Thoughts #2: Physics, Writing, and Stuff
Tuesday, October 1st, 2024.
It was a usual walk in the hallway from my class to the parking lot when my eyes caught the figure of someone familiar, studying in a classroom. It's him. A kid from my 8th grade class. I looked at him. The physics prodigy of our class in 8th grade, or at least that's what people say. His eyes reveal the swirls of passion he has for the subject, I can see it. And for a second, I feel an old, familiar ache somewhere in my heart.
We're the same. We both have this deep passion for a very meaningful subject to us. He likes physics. I like writing and filmmaking. I would do anything to be able to pursue a career out of it, and I'm sure he would too. After all, if you could pursue a career out of a subject that made you feel like even ten classes of it aren't enough, why not?

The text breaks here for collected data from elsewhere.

First-principles data

3C-SiC, Ru dopant on a C site, neutral, 1e20 defects/cm³; r2SCAN + T-matrix and Boltzmann transport (remark: this method missed its lab check); defect contribution to the mean phonon scattering rate at 2 THz 1.8 ns⁻¹; defect contribution to the mean phonon scattering rate at 3 THz 160 ns⁻¹; defect contribution to the mean phonon scattering rate at 4 THz 96 ns⁻¹; defect contribution to the mean phonon scattering rate at 6 THz 40 ns⁻¹; defect contribution to the mean phonon scattering rate at 8 THz 130 ns⁻¹; defect contribution to the mean phonon scattering rate at 12 THz 120 ns⁻¹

formula	symmetry	functional	percent change in lattice parameter a per 1% change in volume	percentage change in lattice constant c for a volume change of 1%
Hf2ZrN2	R-3m	r²SCAN	0.34	0.33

Computed values

## TiZr3Se4Te4 [#156]
rVV10 results
computed energy gap: 0.00 eV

But even if we could, I fear we will have different futures. He will make a name for himself; a bright young scientist with life-changing innovations and discoveries. A job that pays. A job that could give him a reliable salary that could actually feed him. While I worry I won't. A filmmaker? A writer? They're not the job that could give me a living. They're the job that would make me come home late at night, still wondering how to pay my rent with my belly still empty. They're the job that other parents would introduce it to their kid as a job that's not "real" and if I do become a writer, they will use me as a bad example of how bad life could become if you pick the wrong career.
Sometimes I wish I could be him. He's passionate about things that he could make a living out of it. Things that matter. He's not going to be a failure to his parents; instead, he will make them happy, and proud even. He too would be happy. Me? I'm going to be the "artist" of the family line. The one that pursues a career of something that isn't real and will end up as the butt of the jokes of every family dinner. The one that talks and writes about things that don't make any sense. The one that dreams big, but somehow got lost in the shadows of thing that never mattered.
Should I stay true to my heart, or should I pursue a "real" job and suffer my whole life?
And it really doesn't change anything even if I wrote it out like this. I'll still be good in things that doesn't matter. Maybe I am designed to be the cautionary tale character whose life is a book of tragedies and almost-fulfilled dreams. In summary, capitalism sucks.